By Will McSheehy and Glen Carey

Jan. 24 (Bloomberg) -- Kuwait Investment Authority, which manages an estimated $250 billion for the Gulf state, said it may buy stakes in European financial companies as they seek to replenish capital eroded by mortgage losses.

``We are interested if we are invited'' to invest as a means to diversify the fund's global holdings, KIA Managing Director Bader al-Saad told reporters today at the World Economic Forum in Davos, Switzerland.

The KIA has ``not yet'' made any such investments and hasn't been approached to commit capital to the U.K. lender Northern Rock Plc, al-Saad said.

Fueled by record oil prices and rising currency reserves, state-managed funds in countries including Kuwait, Abu Dhabi and Korea have ballooned to $3.2 trillion in assets. Those assets may rise fourfold to $12 trillion by 2015 and to $28 trillion by 2022, more than double the size of the U.S. economy, Morgan Stanley says.

The KIA on Jan. 15 said it invested $3 billion in Citigroup Inc. and $2 billion in Merrill Lynch & Co. as Wall Street banks seek to shore up balance sheets battered by more than $100 billion of writedowns from the declining value of mortgage-related assets.

`Bigger Role'

Gulf nations ``are looking to play a bigger role in the global economy with high oil prices,'' Laura James, a Middle East analyst at the Economist Intelligence Unit, said in a telephone interview today from London. ``They are starting to feel their strengths.''

Stakes in European finance companies would follow investments from neighboring Dubai, the second-biggest sheikhdom in the United Arab Emirates. State-owned Istithmar PJSC took a $1 billion holding in London-based bank Standard Chartered Plc in 2006 and DIFC Investments bought 2.2 percent of Deutsche Bank AG last year.

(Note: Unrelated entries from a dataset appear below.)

At the DD-PBE0 level, the O-site F dopant in a-InGaZnO4 (3 K/ps quench) (O site with Ga–O = 1.82 Å, Zn–O = 1.91 Å and In–O = 2.07 Å before defect formation) (remark: a learned potential made the glass; not checked against measurements; one site in one model; the ion has left its site, so it's more like an interstitial near a neutral vacancy; includes a lasting rearrangement of the glass) shows a (+1/-1) thermodynamic transition level below the conduction band edge of -0.07 eV.

According to PBEsol on rescaled r2SCAN geometries (VASP), Si on B's site at the coherent twin boundary on (111) in BP (F-43m) (a rotation twin, charge +1, relative to its site in the bulk on the polar fault's lower-energy side) (remark: not checked against measurements; uncertain by about 0.005 eV from the potential step across the fault) has an E_site (hexagonal stacking, 1.0 Å from the fault midplane toward the anion face) of -0.047 eV and a site energy at 1.6 Å from the fault center toward the cation face (cubic stacking) of 0.007 eV.

At the rev-vdW-DF2 level, the reaction chain-C6* → CCCCC* + C* on Rh(211) (chain-C6: a chain of bare carbon atoms) (remark: this method missed its lab check) shows a reaction barrier measured from the adsorbed reactant of 1.12 eV.

According to r2SCAN with HSE06 band edges, a Na interstitial defect (Na_i) in orthorhombic tantalum(V) nitride (μ_Na = -0.72 eV referenced to elemental Na) (remark: a lower state may be missing; not checked against measurements) has a defect formation energy ΔH_D,q (q = +1, E_F = E_V) of -1.91 eV and an E_form (E_F at midgap) of -0.77 eV.

According to RPBE//rev-vdW-DF2, the reaction 2 NH* → NH2* + N* on N/Ti-terminated TiN(100) has an E_act vs. separately adsorbed reactants of 1.52 eV.

At the r2SCAN level, interstitial hydrogen near the interface of SiO2 with Si0.75Ge0.25(110) pseudomorphically strained to Si (0.6 Å into the Si0.75Ge0.25 from interface 2, bonded to 1 O at charge +1, bonded to 1 Si at charge -1) (remark: one site in one model; its depth differs with its charge; the same calculation in HSE06 missed its lab check) shows an effective correlation energy U for defect charge q = 0 of -0.40 eV.

At the LDA level, rock-salt MgO with 2 Be for Mg in 16 formula units (one quasi-random cell, (001) film clamped to the lattice of VN, space group P1, pseudocubic axes a ≤ b) (remark: not checked against measurements) shows a unit-cell dimension a of 4.042 Å, a lattice parameter b of 4.050 Å, a lattice constant c of 4.195 Å, a V/Z of 17.17 Å3 and a largest cell-angle deviation Δθ_max from 90° of 0.4 degrees.

According to harmonic transition-state theory on rev-vdW-DF2, the reaction Al(CH3CH(CH2)CH3)2* + Co(tmeda)Cl2* → Al(CH3CH(CH2)CH3)2Cl* + Co(tmeda)Cl* on Al/Co-terminated CoAl(110) (tmeda: tetramethylethylenediamine) (remark: this method missed its lab check on barriers; close to its periodic image, so may depend on the cell's size; no saddle, as the path falls straight to the products) has a lg(k_f/s⁻¹) at 200 °C, site-normalised, unit coverages of 13.0, a lg(k_f/s⁻¹) at 300 °C, site-normalised, unit coverages of 13.1, a lg(k_f/s⁻¹) at 400 °C, site-normalised, unit coverages of 13.1 and a log₁₀(k_−1/s⁻¹), reverse step, per site with θ = 1 for each reacting adsorbate, T = 300 °C of 7.5.

According to r2SCAN+rVV10, the band of the Si-H stretch of SiH bonded to two Si and Sn (one mode per cell) at the reacting site after the step SiH4(g) → SiH3* + H* (at the two atoms of one dimer (bare Si and bare Sn)) on (2×1) reconstruction of clean Si(001) (simulation cell of 2.4 nm²) (remark: not checked against measurements; this method's intensities are noisy on Si and Ge, and weak ones by twofold or more; the product may have lower forms) has an integrated IR absorption intensity per cell, polarised along the surface normal of 8.2 km/mol.

At the RPBE on rescaled r2SCAN geometries level, H bound to the N vacancy in tantalum nitride (TaN) (P-62m) (H coordinated by 5 Ta and 2 N) (remark: not checked against measurements) shows a binding energy of interstitial hydrogen to the vacancy excluding ZPE (positive for attraction) of 0.73 eV and a zero-point-corrected vacancy binding energy E_bind of interstitial H (ZPE from r2SCAN, positive when binding is favorable) of 0.79 eV.

According to scalar-relativistic Hartree-Fock, an isolated Ca⁰–As⁰ atom pair (state: lowest found, energy reference: free atoms) (remark: not checked against measurements) has a potential energy of interaction with the atoms 1.1 Å apart of 79.92 eV, a potential energy of interaction with the atoms 1.2 Å apart of 53.54 eV, a potential energy of interaction with the atoms 1.3 Å apart of 36.42 eV, a potential energy of interaction with the atoms 1.4 Å apart of 25.31 eV, a potential energy of interaction with the atoms 1.5 Å apart of 18.00 eV and a potential energy of interaction with the atoms 1.6 Å apart of 13.05 eV.

At the r2SCAN level, a substitutional C impurity at the N site complexed with a H interstitial defect (C_N–H_i) in h-boron nitride (at the measured lattice, charge 0, C3v symmetry, atom: the defect's H, with 1 C as neighbours) shows a maximum eigenvalue of the atom's 3×3 on-site Hessian block (all other atoms frozen) of 30.6 eV/Å², an on-site IFC (intermediate axis, other atoms fixed) of 2.04 eV/Å², a smallest eigenvalue of the on-site force-constant matrix with all other atoms held fixed of 2.02 eV/Å² and a harmonic zero-point energy difference (H minus D) of 76 meV.

According to PBE0-D3(BJ) on r2SCAN+rVV10 geometries, the reaction Si-CH3 + HBr → Si-Br + CH4 of one molecule with one Si-CH3 bond in Si27C18O45H54 supercell representing low-k OSG (SiCOH) with 2 terminal methyls per 3 Si (one bond chosen for a low TS, 1.83 Å long, coordination 3 O + 1 C at the attacked Si and 3 H + 1 Si at the leaving C, angles to the bond at that C 110°, 110°, 113°) (remark: not checked against measurements; the glass is a bond-switching model) has an energy of the molecular precursor state relative to the gas-phase molecule plus the empty glass of -0.36 eV.

According to r2SCAN, a free-standing (110) slab, 2.95 nm thick, of ruthenium aluminide (RuAl) (Pm-3m) (thickness: 14 atomic layers, adsorbate: O (ordered, top side only), coverage: 7.9 atoms/nm²) (remark: this method missed its lab check on elements' work functions; magnetic here, unlike the bulk, perhaps spuriously) has an average work function of the top and bottom surfaces of 5.29 eV.

According to RPBE//rev-vdW-DF2, cleavage of iodine from surface-bound Al(C2H5)2I, with Al(C2H5)2 and I both staying adsorbed, on Al3Ta(110) terminated by aluminum (remark: this method puts whole depositions too far uphill) has a reaction energy with each species adsorbed separately of 0.09 eV.

At the r2SCAN+rVV10 level, H2O adsorbed on a full inhibitor layer of trichloro(propyl)silane (bound by Si(nPr)Cl3 + H* → SiC3H7Cl2* + HCl; 2.6 per nm²) on amorphous Si3N4, surface groups: 4.3 NH2/nm² + 4.3 NH/nm² (supercell area of 1.16 nm²) (remark: this method missed its lab check on layers' densities and losses; one patch of a glass that a learned potential made; the slab has a lower form) shows an adsorption energy for molecular (undissociated) adsorption, negative if favourable of -0.38 eV.

At the rev-vdW-DF2 level, the (110) surface of CuAl (C2/m) (outer planes as cut: Cu/Al/Al/Al at depths of 0.0/0.5/0.9/1.4 Å, axes: 12.1 × 4.1 × 6.9 Å) (remark: not checked against measurements) shows a vacuum work function of 4.5 eV.

According to r2SCAN, Th at the fcc Ir Σ5 (210)[001] symmetric tilt GB (Ir substitutional site, 1.8 Å off the boundary plane, 1 solute/0.83 nm²) (remark: this method missed its lab check) has a solute segregation energy, referenced to a substitutional site in bulk Ir (negative values favour segregation) of -2.88 eV.

According to PBEsol ΔSCF on r2SCAN geometries, a vacancy of Ga in zinc-blende GaP (F-43m) (charge -3, atom: P with 3 Ga at 2.31 to 2.32 Å, 2.1 Å from the defect) (remark: such values missed their lab check, which had only other elements) has a P 2p core-level shift (CLS) referenced to the ideal bulk crystal of -1.52 eV.

At the r2SCAN level, a Zn atom (bonded to 4 O; 3.37 Å from the defect) at an O vacancy holding two H (charge 0; as two H on metals; the missing O was bonded to 4 Zn; nearest metals Zn at 1.9 Å, Zn at 2.0 Å, Zn at 2.1 Å, Zn at 2.1 Å and Zn at 3.7 Å) in In-Ga-Zn oxide (amorphous, 1:1:4 metal atomic ratio) (remark: not checked against measurements; a learned potential made the glass; includes a lasting rearrangement of the glass; with the core hole its sign may differ) shows a Zn 1s XPS binding energy shift (initial-state approximation) referenced to the mean of all Zn sites in the defect-free film of -0.10 eV and an initial-state contribution to the Zn 1s binding energy shift, referenced to the same atom with no defect present of -0.02 eV.

At the DD-PBE0 on HSE06 geometries level, an O-site vacancy (V_O) in α-alumina (R-3c) (charge +1, spin 1/2, about C2 symmetry, nucleus: O with 4 Al at 1.87 to 1.96 Å, 3.25 Å from the atom with the most spin, mean of 2 alike) shows a ¹⁷O A_iso of -24.4 MHz, an axial component of the ¹⁷O hyperfine tensor, (A∥ − A_iso)/2 of -4.64 MHz, a ¹⁷O NQCC of 2.66 MHz and a spin-up minus spin-down electron count in the atom's Voronoi cell of 0.038 electrons.

According to r2SCAN+rVV10 on rev-vdW-DF2 geometries, an ordered monolayer of the sulfonic acid C12H26O3S (R-SO3H → RSO3* + H*, R = dodecyl, H* on a surface anion) on pristine m-HfO2(001) (Γ = 2.53 molecules nm⁻², 2/cell) (remark: not checked against measurements; includes a rearrangement of the surface) has a per-molecule reaction energy ΔE_r (from the uncoated surface and gaseous reactant, ΔE_r < 0 favorable) of -4.22 eV.

According to ωB97M-V without VV10//ωB97X-D3(BJ), gaseous Ru(CO)4(NCMe) (name: (acetonitrile)tetracarbonylruthenium) (remark: not checked against measurements) has an electronic contribution to the mean static polarizability of 19.9 Å3.

According to rev-vdW-DF2, CoCp2 adsorbed on bare Co(0001) (coverage 1.19 per nm², reacted: split into CoC10H8 (on Co) and 2 × H (on Co), 2 C-H bonds opened) (remark: the same calculation in r2SCAN+rVV10 missed its lab check; other products may be lower) has a ΔE_ads, reactive, from the gas phase (exothermic < 0) of -2.20 eV.

At the r2SCAN ΔSCF on r2SCAN+rVV10 geometries level, an O atom (bonded to C and Zr; one of 4 alike) of gaseous tetraethoxozirconium (Zr(OEt)4) (one molecule in free space) (remark: its lab check passed, but lacked some of these elements) shows an O 1s binding energy (referenced to the vacuum level, calibrated to one measured line) of 536.50 eV, an oxygen 1s core-electron binding energy shift (ΔCEBE) from O bonded to 2 H in gaseous H2O of -3.40 eV, a ΔBE_initial(O 1s) vs. O bonded to 2 H in H2O(g) of -0.84 eV and an O 1s core-level shift minus its initial-state part, relative to O bonded to 2 H in gas-phase H2O of -2.56 eV.

According to ωB97M-V//ωB97X-D3(BJ), gaseous V(OMe)2⁺ (cation of: dimethoxovanadium) has a multiplicity of the electronic ground state of 3.

According to transition-state theory on optB88-vdW//r2SCAN+rVV10, (diisopropylamino)silane adsorbed on a full inhibitor layer of aniline (bound by aniline → C6H6N* + ½ H2; 2.6 per nm²) on clean (110) facet of Mo (at a gas pressure of 10 Pa, in a 1.54 nm² simulation cell) (remark: not checked against measurements; with estimated vibrations) has a log10 of the equilibrium fractional coverage by the intact molecule at 250 °C, ignoring reactions of -7.5.

According to rev-vdW-DF2, the reaction Ru(cyclo[CCHCHCHCHCH])(chd)* → Ru(chd)* + cyclo[CCHCHCHCHCH]* on Ru(0001) (chd: 1,3-cyclohexadiene) has a Ru-C bond length in the transition state (breaking bond) of 2.95 Å, a transition-state imaginary-mode wavenumber with immobile slab atoms, sign dropped of 54 cm^-1, a Bader charge on the adsorbate in the transition state (net) of -0.33 e and a ΔE_ZPE‡ for the forward reaction of -0.02 eV.

According to a collision-limit estimate on r2SCAN-D4//PBE0-D3(BJ), the gas-phase reaction GeCl3(OPh) → GeCl3 + OPh (remark: not checked against measurements) has a common logarithm of an upper bound on the high-pressure-limit rate constant in s⁻¹ at 200 °C of -8.2, a common logarithm of an upper bound on the high-pressure-limit rate constant in s⁻¹ at 300 °C of -3.3 and a common logarithm of an upper bound on the high-pressure-limit rate constant in s⁻¹ at 400 °C of 0.2.

At the ωB97X-D3(BJ) level, gaseous MeOH (name: methanol) shows a ZPE of 1.405 eV, a lowest normal-mode frequency (harmonic) of 307 cm^-1 and a highest harmonic frequency ω_max of 3882 cm^-1.

According to LAK on r2SCAN geometries, an O atom (bonded to 1 In and 3 Zn at 1.92 to 2.12 Å) in In-Ga-Zn oxide (amorphous, 2:1:2 metal atomic ratio) (defect-free quenched configuration #2) (remark: such values missed their lab check; a learned potential made the glass) has a C_Q (e²qQ/h) of ¹⁷O of 1.76 MHz.

According to r2SCAN+rVV10, the reaction Hf* + 4 F* + 2 SiCl4(g) → Hf vacancy + HfF2Cl2(g) + 2 SiFCl3(g) at a top Hf atom (originally bonded to 6 F) on amorphous HfF4 (a-HfF4) (cell area 1.39 nm²) (remark: this method missed its lab check on which materials etch; one site of one small amorphous model) has a ΔE_overall per atom removed of 2.28 eV.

In May, Dubai International Capital LLC said it acquired a ``substantial stake'' in HSBC Holdings Plc after the U.K. bank's shares fell 8.4 percent in six months.

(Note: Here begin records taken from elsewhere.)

Simulation summary

Within DFT-r2SCAN, the (100) surface of YScInN3 (C2/m) (9.8 Å film) is found to have a valence band maximum below the vacuum level of 3.32 eV.
Within LAK, the (10-10) surface plane of wurtzite ZnS (P63mc) (13.3 Å thick film) is found to have a valence band maximum below the vacuum level of 6.40 eV. Experimentally, ZnS (phase not stated) has an ionisation energy of 7.5 eV.
Within HSE06@PBE, the (11-20) surface plane of Ga2S3 (R-3) (12.4 Å thick film) (remark: doubtful: the cells may differ in a second way, such as a distortion that only some of them made, so their differences needn't come from the stated change) is found to have a valence band maximum below the vacuum level of 7.01 eV.
The (10-10) surface plane of ordered CuIn0.5Al0.5O2 (P-3m1) (13.3 Å thick film) was studied in PBE+D3(BJ), where its valence band maximum below the vacuum level equals 4.86 eV.
A 2D sheet of MoSSe (C2/m) (1 layer thick) was studied in r2SCAN+rVV10, where its valence band maximum below the vacuum level equals 5.77 eV.
Within DFT (LDA), the (100) surface of Al2SeS (Pmn21) (7.5 Å film) is found to have a valence band maximum below the vacuum level of 6.10 eV.
The (11-20) surface of Ag2LiCl2Br (P3m1) (3.8 Å film) was studied in PBE+D3, where its valence band maximum below the vacuum level equals 6.24 eV.
The (11-20) surface plane of Al2NP (P3m1) (6.9 Å thick film) was studied in vdW-DF-C09, where its valence band maximum below the vacuum level equals 5.17 eV.
The (11-20) surface plane of ordered AlP0.2As0.8 (R3m) (6.0 Å thick film) was studied in DFT-PBEsol, where its valence band maximum below the vacuum level equals 5.42 eV.
The (001) surface plane of ordered Ge0.25Si0.75 (C2/m) (slab thickness 6.7 Å, H-passivated) was studied in DFT-r2SCAN, where its valence band maximum below the vacuum level equals 5.34 eV.
A sheet of Hf2Zr2Se3S5 was studied in DFT-HSE06, where its valence band maximum below the vacuum level equals 6.54 eV.
A 2D sheet of Hf3S5Te was studied in RPBE (remark: doubtful), where its valence band maximum below the vacuum level equals 5.00 eV.
The (11-20) surface of NaGeN (P63mc) (9.3 Å film) was studied in PBE+D3, where its valence band maximum below the vacuum level equals 2.87 eV.
The (11-20) surface plane of AlLuO3 (R3c) (10.5 Å thick film) was studied in PBE+D4, where its valence band maximum below the vacuum level equals 6.19 eV.
A 2D sheet of MoW2Te3Se3 was studied in DFT-r2SCAN (remark: doubtful), where its valence band maximum below the vacuum level equals 5.23 eV.
The (110) surface plane of ZB InP (6.2 Å thick film) was studied in DFT-r2SCAN, where its valence band maximum below the vacuum level equals 5.40 eV. In the lab, it shows an ionisation energy of 5.69 eV (zincblende, (110) face, 300 K, photoemission).
Within HSE06@PBE, the (010) surface plane of TlAgTe (Pnma) (7.4 Å thick film) is found to have a valence band maximum below the vacuum level of 5.12 eV.
Within DFT-PBE, the (001) surface plane of cotunnite-type CaF2 (13.9 Å thick film) is found to have a valence band maximum below the vacuum level of 7.62 eV. In experiments on CaF2 (Fm-3m), the ionisation energy is 11.96 eV (printed as work function, counted from valence band top).
A 2D sheet of β-GaSe (P63/mmc) (4 layers thick) was studied in DFT (LDA), where its valence band maximum below the vacuum level equals 5.41 eV. When GaSe (P-6m2) is measured, the ionisation energy is 5.4 eV (ultraviolet photoemission in ultrahigh vacuum).
Within HSE06@PBE, the (010) surface plane of ZrGeO4 (Cmmm) (13.4 Å thick film) is found to have a valence band maximum below the vacuum level of 8.72 eV.
Within DFT-PBE, the (001) surface plane of scheelite-type MoCaO4 (5.7 Å thick film) is found to have a valence band maximum below the vacuum level of 7.11 eV.
Within HSE06@PBE, the (110) surface plane of SnSSe (Imma) (8.0 Å thick film) is found to have a valence band maximum below the vacuum level of 6.38 eV.
The (11-20) surface plane of Al2O3 (R3m) (10.6 Å thick film) was studied in DFT-PBE, where its valence band maximum below the vacuum level equals 6.69 eV.
The (11-20) surface plane of AlBN2 (R3m) (8.6 Å thick film) was studied in DFT-PBE, where its valence band maximum below the vacuum level equals 5.03 eV.
Within DFT-PBE, the (11-20) surface of Cd2AsBr (P3m1) (4.5 Å film) is found to have a valence band maximum below the vacuum level of 5.51 eV.
Within DFT-r2SCAN, the (101) surface plane of rutile GeO2 (P42/mnm) (9.7 Å thick film) is found to have a valence band maximum below the vacuum level of 7.67 eV.
Within PBE+D3(BJ), a 2D sheet of Pt2SnSe6 (C2/m) (1 layer thick) is found to have a valence band maximum below the vacuum level of 5.41 eV.
Within DFT-PBE, the (11-20) surface plane of ordered In0.5Al0.5P0.5Sb0.5 (P3m1) (8.6 Å thick film) is found to have a valence band maximum below the vacuum level of 5.12 eV.
Within HSE06@PBE, the (100) surface of SnSiO4 (Pmn21) (4.4 Å film) is found to have a valence band maximum below the vacuum level of 8.16 eV.
Within PBE+D3(BJ), a 2D sheet of SbBr3 (C2/m) (1 layer thick) is found to have a valence band maximum below the vacuum level of 6.66 eV.
The (110) surface plane of CsCl-type CsBr (9.0 Å thick film) was studied in DFT-PBEsol, where its valence band maximum below the vacuum level equals 5.20 eV. In the lab, CsBr (Pm-3m) shows an ionisation energy of 7.29 eV (photoelectric threshold).
A 2D sheet of ordered Sn0.5Ge0.5S2 (P2/m) (2 layers thick) was studied in r2SCAN+rVV10, where its valence band maximum below the vacuum level equals 6.76 eV.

Gulf investors almost doubled their overseas acquisitions to $64 billion last year as oil prices rose past $90 a barrel, helping the region's governments earn more than $1.3 billion a day from crude sales.

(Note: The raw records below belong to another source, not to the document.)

Crystal, Space group, Case, Functional, Remark, Result
C5H13Cl3N2Cd, P21, cell parameters taken from C5H13Cl3N2Zn, HLE17, -, hole mass (harmonic mean over directions) 3.914 m_e
Al3Ga2InSb6, R3, -, r2SCAN, -, volume 30.2 Å³ per atom
AlCoNbRu, F-43m, -, PBEsol, -, net magnetic moment 0.24 μB per atom
F3In2P3Sc2, C2, -1.5% uniaxial deformation along [010], PBEsol, -, volume 19.9 Å³ per atom
Al3Co2Fe3, R3m, at p = 6 GPa, BEEF-vdW, -, net magnetic moment 0.42 μB per atom
P4Se3, R-3m, -, rev-vdW-DF2, -, density of states within about 0.4 eV of the Fermi level 0.128 states/eV per atom
NiCu6Ge, P-6m2, on the lattice of PdCu6Ge, r2SCAN, -, density of states within about 0.2 eV of the Fermi level 0.359 states/eV per atom
AsCuK2PRb3, R-3m, "R-3m chemical order, 0% hetero-pairs", r²SCAN+D4+SOC, doubtful: it includes the strain energy of another functional's geometry, formation energy -0.38 eV per atom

{"formula": "LiScS2", "sg": "R-3m", "case": "ε = +2.25% along [1-100], all other strain components zero", "xc": "PW91", "computed band-gap energy [eV]": 1.45}
{"formula": "zinc blende beryllium selenide", "sg": "F-43m", "case": "ε = +1.5% along [111], all other strain components zero", "xc": "GW (G₀W₀@PBE)", "computed band-gap energy [eV]": 3.73, "experiment": "unstrained BeSe (F-43m): band gap 4.2 eV"}
{"formula": "B2NP", "sg": "P-4m2", "case": "-1.5% biaxial strain in (001), no Poisson relaxation", "xc": "PBE0@PBE", "computed band-gap energy [eV]": 2.68}
{"formula": "RbCaAs", "sg": "P4/nmm", "xc": "PBEsol+SOC", "computed band-gap energy [eV]": 1.34}
{"formula": "GaAlN2", "sg": "P3m1", "case": "-2.4% biaxial strain in the (0001) plane", "xc": "HSE06@PBE", "computed band-gap energy [eV]": 4.30}
{"formula": "Sr2ZnN2", "sg": "I4/mmm", "xc": "GW (G₀W₀@PBE)", "computed band-gap energy [eV]": 1.70}
{"formula": "SrGaSnH", "sg": "P3m1", "xc": "DFT-PBE", "computed band-gap energy [eV]": 0.48}
{"formula": "GaBP2", "sg": "P-4m2", "xc": "HSE06@PBE", "computed band-gap energy [eV]": 1.07}
{"formula": "niningerite (magnesium sulphide)", "xc": "HSE06@PBE", "computed band-gap energy [eV]": 3.90}
{"formula": "K2NiF4-type barium orthostannate", "case": "+0.8% strain applied along the [001] axis", "xc": "HSE06@PBE", "computed band-gap energy [eV]": 4.37}
{"formula": "rock salt barium sulphide", "case": "biaxial ε_∥ = +0.75%, (111) plane", "xc": "GLLB-SC", "computed band-gap energy [eV]": 4.40, "experiment": "unstrained BaS (NaCl type, Fm-3m): band gap 3.81 eV (single crystal, 2 K, indirect, X conduction band to Gamma valence band)"}
{"formula": "Cd2HgSe3", "sg": "I-4m2", "xc": "mBJ", "computed band-gap energy [eV]": 1.22}
{"formula": "Ti2AgAl", "sg": "P3m1", "xc": "DFT-r2SCAN", "computed band-gap energy [eV]": 0.00}
{"formula": "BeZnSeTe", "sg": "P3m1", "xc": "GW (G₀W₀@PBE)", "computed band-gap energy [eV]": 2.46}
{"formula": "rock-salt CaO", "sg": "Fm-3m", "case": "+1.6% uniaxial strain along [111], other dimensions held", "xc": "GW (G₀W₀@PBE)", "computed band-gap energy [eV]": 5.93, "experiment": "unstrained CaO (Fm-3m): band gap 6.9 eV (direct, from optical data)"}
{"formula": "Ca2AsI", "sg": "R-3m", "xc": "DFT-PBEsol", "computed band-gap energy [eV]": 1.36}
{"formula": "ZnAl2O4 spinel", "sg": "Fd-3m", "case": "+0.8% uniaxial strain along [001]", "xc": "GLLB-SC", "computed band-gap energy [eV]": 6.71}
{"formula": "anti-La2O3-type Mg3Sb2", "case": "at 2 gigapascals", "xc": "PBE+D4", "remark": "doubtful: the gap is so narrow that the bands may be crossed or inverted", "computed band-gap energy [eV]": 0.05, "experiment": "Mg3Sb2 (α, P-3m1) at ambient pressure: band gap 0.82 eV (298 K)"}
{"formula": "antifluorite disodium sulfide", "sg": "Fm-3m", "case": "biaxial ε_∥ = +1%, (001) plane", "xc": "DFT-PBE", "computed band-gap energy [eV]": 2.48}
{"formula": "löllingite (iron diarsenide)", "case": "-3% strain applied along the [100] axis", "xc": "GW (G₀W₀@PBEsol)", "computed band-gap energy [eV]": 0.44, "experiment": "unstrained FeAs2 (Pnnm): band gap 0.22 eV"}
{"formula": "ordered AlSb0.25As0.75", "sg": "I-42m", "xc": "HSE06@PBE", "computed band-gap energy [eV]": 1.74}
{"formula": "CdMg2S3", "sg": "I-4m2", "xc": "PBE0@PBE", "computed band-gap energy [eV]": 4.19}
{"formula": "sodium azide", "sg": "R-3m", "case": "+3% strain applied along the [0001] axis", "xc": "HSE06@PBE", "computed band-gap energy [eV]": 5.17}
{"formula": "rock salt scandium arsenide", "case": "at 8 gigapascals", "xc": "DFT-PBE", "computed band-gap energy [eV]": 0.00, "experiment": "ScAs (Fm-3m) at ambient pressure: band gap 0 eV (metallic, no gap)"}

Kuwait's fund is the biggest shareholder in Daimler AG and owns shares in BP Plc and Industrial & Commercial Bank of China Ltd, data compiled by Bloomberg show.

`Investment Opportunities'

It seeks ``pure investment opportunities'' without political motives that offer potential to grow Kuwait's oil profits, al-Saad said today. The fund sees more opportunities in the ``financial and real estate sector,'' he said, declining to be more specific.

Northern Rock, Britain's fourth-largest mortgage lender, sought emergency funding from the Bank of England last year after a surge in credit costs left it short of funds. The U.K. government said this week it hopes to attract a buyer for Northern Rock by Feb. 4 by offering guarantee bonds backed by the bank's home loans.

UBS AG, Europe's biggest bank by assets, on Jan. 11 said 2008 will probably be another ``difficult'' year for the financial services industry as the subprime crisis continues to curb investors' risk appetite. The Zurich-based bank in December said it will raise $11.5 billion by selling convertible bonds to the government of Singapore and a Mideast investor it didn't identify.